Britain raises taxes, cuts spending in emergency budget
Britain has launched an emergency package of higher taxation and spending cuts aimed at slashing a huge public deficit amid intense concern about sky-high debt levels in Europe.
Finance minister George Osborne announced Tuesday that he would slap a levy on banks, ramp up taxation on goods and services, freeze public sector pay and slash benefits spending in an attempt to cut the public deficit.
But with Britain's recovery set to be weaker than expected, Osborne's Conservative-Liberal Democrat coalition also delivered tax cuts that were aimed at helping low paid workers and companies.
"This emergency budget deals decisively with our country's record debts. It pays for the past and it plans for the future," said the chancellor, a member of the Conservative-Liberal Democrat coalition.
"Yes, it is tough, but it is also fair," the Conservative minister told parliament.
Many commentators were shocked by the extent of the cuts, however, with the Financial Times labelling the budget "a bloodbath" and warning it was a huge gamble that could bring down the new government if it failed.
Osborne set out his emergency budget against the backdrop of soaring debt levels in the eurozone and concerns that Britain's top-rated AAA credit rating could be at risk.
However, international ratings agency Fitch said on Tuesday that Britain's austerity budget should "materially strengthen confidence" in the country's public finances and its credit status.
The chancellor blamed the dire state of the public finances on the previous Labour government, which left him nursing a downwardly-revised record deficit of 154.7 billion pounds in the 2009-2010 financial year.
Osborne said that the deficit, or public sector net borrowing, will drop to 37 billion pounds by 2014-2015 and to 20 billion pounds by 2015-2016.
"This is an emergency budget, so let me speak plainly about the emergency that we face," Osborne told parliament.
"The coalition government has inherited from its predecessor the largest budget deficit of any economy in Europe with the single exception of Ireland."
Value-added tax (VAT) on goods and services will be lifted to 20 percent from the current level of 17.5 percent in January 2011. Public sector workers earning more than 21,000 pounds will have their pay frozen for two years.
A total 77 percent of the deficit reduction measures will stem from lower spending, with the remainder coming from higher taxes.
On an upbeat note, the point at which workers have to pay income tax will be raised by 1,000 pounds to 7,475 pounds, lifting 880,000 people out of the income tax net.
As a result of the new budget measures, British economic growth forecasts were downgraded to 1.2 percent this year and 2.3 percent next year, compared with prior estimates for expansion of 1.3 percent and 2.6 percent.
Banks operating in Britain will meanwhile, from January, be subjected to a levy that is to raise two billion pounds a year.
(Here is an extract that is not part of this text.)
Simulation summary

With PBE, we obtain for PbSrTi$_{2}$O$_{6}$ (P4/mmm) (remark: doubtful) an electron effective mass m* of 0.64 m_0. With PBE, we obtain for Co$_{2}$Ni$_{3}$Si$_{10}$ (I4/mmm) a V/N of 13.0 A^3/atom. With revPBE, we obtain for MgZnO2 (P3m1) (-1.5% uniaxial strain along [1-100]) a calculated E$_{gap}$ of 1.80 eV. When Mg0.5Zn0.5O (alloy) is measured, the band gap is 4.5 eV (film). With LDA, we obtain for InAlB$_{2}$N$_{4}$ (P3m1) a V/N of 9.0 A^3/atom. With LDA, we obtain for ZrTi$_{2}$SnTe$_{8}$ (C2/m) (-1.5% uniaxial strain along [010]) an electronic density of states near the Fermi level (within about 0.4 eV) of 0.515 states/eV per atom. Calculations on Hf2CSi (Imm2) with LDA (remark: doubtful: it includes the strain energy of another functional's geometry) yield an E$_{f}$ of -0.36 eV atom⁻¹. With LDA, we obtain for MnFePt$_{6}$ (P4/mmm) a net magnetization of 1.06 μB per atom. Calculations on a 2D sheet of ordered Sb$_{2}$Se$_{1.5}$Te$_{1.5}$ with LDA (remark: doubtful: the gap is so narrow that the bands may be inverted) yield a directional harmonic mean hole mass ⟨1/m$_{h}$*⟩⁻¹ of 0.451 m_0. Calculations on CsCl-type caesium bromide (Pm-3m) with LDA (remark: without LO-TO splitting) yield an ω$_{max}$(Γ) of 87 cm-1. Measurements on it find a highest zone-centre phonon of 76.39 cm⁻¹ (measured phonon dispersion). Calculations on Sc$_{2}$InN$_{3}$ (C2/m) (+1.5% uniaxial strain along [001], other dimensions held) with PET-OMat-S (machine-learned potential) yield a strain energy of 2.804 meV/atom and a uniaxial normal stress (compression negative) of 4.911 GPa. With PBE, we obtain for ordered Ge$_{0.5}$Si$_{0.5}$O$_{2}$ (Cc) (-0.8% biaxial strain in the (001) plane) a strain energy of 0.590 meV/atom and an average in-plane stress (σ$_{xx}$ + σ$_{yy}$)/2 (tensile > 0) of -0.553 GPa. With PBEsol, we obtain for B31 nickel monosilicide (at 10 GPa) a lattice constant a of 5.025 angstrom, a lattice constant b of 3.330 angstrom, a length of lattice vector c of 5.371 angstrom, a ρ of 6.413 g/cc, an average distance from each atom to its closest neighbor of 2.240 angstrom and a minimum distance from Si to its nearest neighbors of 2.240 angstrom. In experiments on NiSi (B31 (MnP type), Pnma) at ambient pressure, the density is 5.86 g/cm³. In experiments on NiSi (Pnma), a = 5.182, b = 3.334, c = 5.619 Å (powder X-ray diffraction, on the paper's own axes). With r2SCAN, we obtain for BaMg$_{2}$P$_{2}$ (P-3m1) (+2.25% biaxial strain in the (0001) plane) a calculated smallest valence-to-conduction band gap at the same k-point of 2.213 eV. Calculations on SnGe$_{2}$ (P-3m1) with PBE yield a V/N of 28.0 A^3/atom. With PBEsol, we obtain for Fe$_{6}$MnPt (P4/mmm) a net magnetization of 2.03 μB per atom. Calculations on Ag$_{2}$Hg (P6/mmm) with PBE (remark: doubtful) yield a Fermi-surface average of v$_{F}$ of 10.94 10⁵ m/s.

France and Germany announced similar moves on Tuesday.
Britain's public deficit soared to a record level in 2009-2010, as a severe recession hit tax revenues and the erstwhile Labour government spent billions bailing out banks.
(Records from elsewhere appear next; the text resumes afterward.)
{"compound": "SrMgCdP2", "space_group": "P3m1, no. 156", "method": "r²SCANh", "theoretical direct band gap [eV]": 2.08, "ρ [g/cm³]": 4.05}
{"compound": "Mn3VO6", "space_group": "P1, no. 1", "method": "r²SCAN+U", "theoretical direct band gap [eV]": 0.81}
{"compound": "KLiZnO2", "space_group": "I-4m2, no. 119", "method": "HSE06", "theoretical direct band gap [eV]": 3.93, "ρ [g/cm³]": 3.55, "formation energy with respect to competing phases [meV/atom]": 27}
{"compound": "tantalum pentafluoride (TaF5)", "space_group": "I4/m, no. 87", "method": "r²SCAN+U", "theoretical direct band gap [eV]": 5.76}
{"compound": "CuGe2N3", "space_group": "Cmc21", "method": "HSE06", "theoretical direct band gap [eV]": 1.69}
{"compound": "palladium(II) fluoride (PdF2)", "space_group": "I41/amd, no. 141", "method": "HSE06", "theoretical direct band gap [eV]": 3.64, "ρ [g/cm³]": 5.16, "measured": "PdF2 (phase not stated): density 5.8 g/cm³ (293 K)"}
{"compound": "CsTaB2O6", "space_group": "Pmn21, no. 31", "method": "HSE06", "theoretical direct band gap [eV]": 5.27}
{"compound": "ordered Na0.2Li0.8F", "space_group": "R-3m, no. 166", "method": "HSE06", "theoretical direct band gap [eV]": 10.12}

Alistair Darling, Osborne's predecessor and now Labour party finance spokesman, argued on Tuesday that the new chancellor was risking the economic recovery with speedy spending cuts.
"The risk is (that) you derail the recovery and that means your borrowing in the longer term will be higher than it would otherwise be," he told BBC television.
The Financial Times meanwhile warned of tough times ahead for the new government in persuading the public to swallow the bitter pill of the cuts and tax rises.
"This gamble has defined the government. If it is seen to have failed, it will be finished," said the paper.